Cityboy: Beer and Loathing in the Square Mile
Written by Geraint Anderson
Headline Publishing Group
Review by Steve Crotty
If you’ve ever done anything in the last few years you will be aware of the fact that the economy is in a spot of trouble at the moment. Rather than seeming to want to fix it, governments and banks across the world are at loggerheads with each other trying to ascertain whose fault it was, which is exactly how school children would deal with such a scenario. Geraint Anderson attempts to cut through all the hyperbole and point the finger squarely at the bankers.
Anderson is certainly qualified to give a frank assessment of the financial district and its inhabitants; he was one for many years before writing this damning indictment. He talks candidly and openly about the corruption that emanates from the City, a corruption that manufactures itself onto the personalities of the people that work there. Here his bile is fully unleashed (and you suspect a large part is aimed at himself), as he depicts the vile, hedonistic ego-centric lifestyles the bankers lead. Indeed, if the athletic and dumb held all the power at school, Geraint portrays bankers as the new brash alpha males, flaunting their wealth as much as their vapidity. At one point they are wasting thousands on cocaine and prostitutes, the next they are making key decisions which affect markets around the globe.

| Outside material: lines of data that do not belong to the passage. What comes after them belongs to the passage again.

Q: What does DFT-r2SCAN give for an H atom (of a hydroxyl; nearest O at 0.971 and 2.00 Å; its O has In at 2.19 Å (which has 6 O), In at 2.19 Å (7 O), In at 2.40 Å (6 O)) at interstitial H (charge -1; as a hydroxyl; nearest metals Ga at 2.4 Å, In at 2.4 Å, Zn at 2.6 Å, In at 2.8 Å and In at 3.1 Å) in In-Ga-Zn oxide (amorphous, 10:1:1 metal atomic ratio) (remark: such values missed their lab check, which had only other elements; a learned potential made the glass; metals trap two of the electrons, and in HSE06 such forms are almost never as stable as charge +1; includes a lasting rearrangement of the glass)?
A: The quadrupole coupling C_Q of ²H is 0.272 MHz and the field-gradient asymmetry η is 0.06.

Task: estimate the r2SCAN+rVV10 result for Ce-alloyed polar Pca2₁ ZrO2 with Ce on 12.5% of cation sites (stress-free, one quasi-random Zr28Ce4O64 cell, uniform polarization reversal with the polar and spacer layers swapping roles).
Answer: volume per cation site (at the transition state) 34.86 Å³ and theoretical band gap (at the transition state) 2.5 eV

Task: estimate the DFT-r2SCAN result for interstitial I (I_i) diffusion in W (space group Im-3m) (at the highest saddle for diffusion in three dimensions, I next to 8 W, host W displaced off the lattice sites).
Answer: Bader charge of I -0.55 e and Bader volume of I 17.5 Å³

Q: What does detailed balance with unit sticking on r2SCAN+rVV10//rev-vdW-DF2 give for CH3CN adsorbed on the Ni (111) facet (remark: the same calculation in rev-vdW-DF2 missed its lab check on binding energies)?
A: The log10 of the desorption rate constant in s⁻¹ (200 °C) is -1.7, the log10 of the desorption rate constant in s⁻¹ (300 °C) is 1.5 and the log10 of the desorption rate constant in s⁻¹ (400 °C) is 3.7.

Task: estimate the RPBE on r2SCAN+rVV10 geometries result for one Rh atom on free-standing nanoporous graphene with a pore made by removing one carbon hexagon, its 6 rim atoms replaced by O (remark: the same calculation in r2SCAN+rVV10 missed its lab check).
Answer: binding energy (at its deepest site, against the free atom, positive if bound) 1.47 eV, energy relative to the free atom (at the transition state for passing through) 0.16 eV, energy relative to an adatom on the pristine sheet (at its deepest site) -0.56 eV and energy relative to an adatom on the pristine sheet (at the transition state for passing through) 1.07 eV

Q: What does r2SCAN+rVV10 give for a surface Ru atom (bonded to 9 Ru, and to Si of the adsorbate; level with the adsorbate-free surface's top heavy atom) beside reacted SiMe3(OEt) (split into C4H11OSi (on Ru) and CH3 (on Ru)) on clean Ru(0001) (coverage 0.99 per nm²) (remark: other products may be lower)?
A: The shortest bond length Ru-Ru is 2.56 Å, the longest bond length Ru-Ru is 2.73 Å and the bond length Ru-Si (to the adsorbate) is 2.40 Å.

Task: estimate the scalar-relativistic CCSD(T) result for a neutral Ru atom interacting with a neutral In atom in vacuum (lowest electronic state found, relative to the separate atoms) (remark: not checked against measurements).
Answer: interaction energy (0.9 Å apart) 364.6 eV, interaction energy (1 Å apart) 233.7 eV, interaction energy (1.1 Å apart) 152.9 eV, interaction energy (1.2 Å apart) 100.5 eV, interaction energy (1.3 Å apart) 65.93 eV and interaction energy (1.8 Å apart) 6.043 eV

Q: What does HSE06 + Boltzmann transport with a constant relaxation time give for filled skutterudite Os4LaAs12 (r2SCAN structure) (remark: the same calculation in r2SCAN missed its lab check on Hall coefficients for a constant mean free path)?
A: The ordinary weak-field Hall coefficient at 295 K (negative if electron-like) is 15.7 ×10⁻¹⁰ m³/C.

Q: What does rev-vdW-DF2 give for MoF3 on Mo/N-terminated β-Mo2N(001)?
A: The shortest bond from adsorbate Mo to surface Mo is 2.62 Å, the shortest bond from adsorbate F to surface Mo is 2.08 Å and the longest Mo-F bond length within the adsorbate is 2.02 Å.

Task: estimate the r2SCAN with a full core hole result for an O atom (neighbours Ga at 1.88 Å (which has 5 O), Zn at 1.93 Å (4 O), In at 2.11 Å (6 O)) in amorphous In-Ga-Zn oxide (In:Ga:Zn = 4:2:3) (defect-free, quenched sample 3, 1 eV broadening, energy scale calibrated to ZnO's measured peak) (remark: such values missed their lab check; a learned potential made the glass).
Answer: onset of the O K-edge absorption (where the cross-section reaches 0.25 Mb) 531.47 eV, centroid of the O K-edge absorption (over 528 to 548 eV) 538.76 eV, peak energy of the O K-edge absorption (1st of 3 peaks) 533.2 eV, peak energy of the O K-edge absorption (2nd of 3 peaks) 539.1 eV and peak energy of the O K-edge absorption (3rd of 3 peaks) 542.9 eV

Q: What does LAK + Landauer transport give for the Rh(111)/Mo(110)/Rh(111) heterostructure (fcc/bcc/fcc, 7 atomic planes of Mo) (listed from the bottom up, matched at 6:5:6 surface cells, strained by up to 3%, each crystal's close-packed rows turned from the last one's by 19° then 19°, the two leads twinned) (remark: the same calculation in r2SCAN missed its lab check on sharp joins of pure metals; an idealized interface)?
A: The specific resistance is 2.01 fΩ m², the mean electron reflection probability is 81.9 % and the Landauer conductance per area is 0.4085 ×10¹⁵ S/m².

Q: What does DFT-PBEsol give for polar orthorhombic (Pca21) HfO2 with Al on 6.25% of the cation sites and compensating vacancies on 1.56% of the O sites ((001) film at +1% biaxial strain, one quasi-random Hf30Al2O63 cell, single domain, axis 1 the long one and 3 along the polarization as counted from fluorite) (remark: not checked against measurements)?
A: The elastic constant C11 is 291 GPa, the elastic constant C22 is 367 GPa, the elastic constant C33 is 375 GPa, the elastic constant C23 is 123 GPa, the elastic constant C13 is 91 GPa and the elastic constant C12 is 103 GPa.

Task: estimate the DFT (LDA) result for a 4-layer stack of WSi2N4 in AbBcBbA BcCaCcB AbBcBbA BcCaCcB stacking (sites lettered from the bottom, anions in capitals) (remark: not checked against measurements).
Answer: mean electrostatic potential at layer 2's atoms minus layer 1's (from the bottom) 137.3 mV, mean electrostatic potential at layer 3's atoms minus layer 2's (from the bottom) -133.6 mV and mean electrostatic potential at layer 4's atoms minus layer 3's (from the bottom) 132.3 mV

Q: What does binary-encounter-Bethe (BEB) theory on Hartree-Fock orbitals with an ωB97M-V threshold give for gaseous MoF5(SMe) (name: pentafluoro(methanethiolato)molybdenum) (remark: not checked against measurements; Hartree-Fock's electronic state may differ from DFT's)?
A: The total electron-impact ionization cross section at 100 eV is 13.2 Å², the total electron-impact ionization cross section at 200 eV is 11.7 Å², the total electron-impact ionization cross section at 500 eV is 7.59 Å² and the total electron-impact ionization cross section at 1000 eV is 4.79 Å².

Q: What does ωB97M-V//ωB97X-D3(BJ) give for gaseous HfCp2(OH)⁻ (anion of: bis(cyclopentadienyl)(hydroxo)hafnium) (remark: more diffuse functions might bind the anion more; the ion is at best metastable)?
A: The ground-state spin multiplicity is 1.

Q: What does DFT-HSE06 give for Ru in an interstitial position (Ru_i) in diamond cubic Si (space group Fd-3m) (in its lowest form at each charge) (remark: the spin is unsure)?
A: The change in formation energy at a hydrostatic volume change of -1.5% (charge +1, Fermi level at the valence band top) is 25 meV, the change in formation energy at a hydrostatic volume change of +1.5% (charge +1, Fermi level at the valence band top) is -22 meV, the change in formation energy at -2% biaxial strain in the (001) plane in the most favourable orientation (charge +1, Fermi level at the valence band top) is 46 meV, the change in formation energy at +2% biaxial strain in the (001) plane in the most favourable orientation (charge +1, Fermi level at the valence band top) is 66 meV, the change in formation energy at -1% strain under uniaxial stress along [110] in the most favourable orientation (charge +1, Fermi level at the valence band top) is 62 meV and the change in formation energy at +1% strain under uniaxial stress along [110] in the most favourable orientation (charge +1, Fermi level at the valence band top) is 16 meV.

The book falls down somewhat because of the manner of character it is dealing with. The lead character, Steve Jones, is not someone anyone can warm to because he is meant to be a colossal twat. Attempts to portray him as an individual in a sea of monochrome persist throughout the book, Steve taking trips to India to find raves located deep within the jungle or contemplating deeper meaning in his work. The end result however is still a character you don’t really care about, and a story that never really gets going as a result. Though this may shock and appal some (and make others nod in silent knowing), as a story it fails to deliver.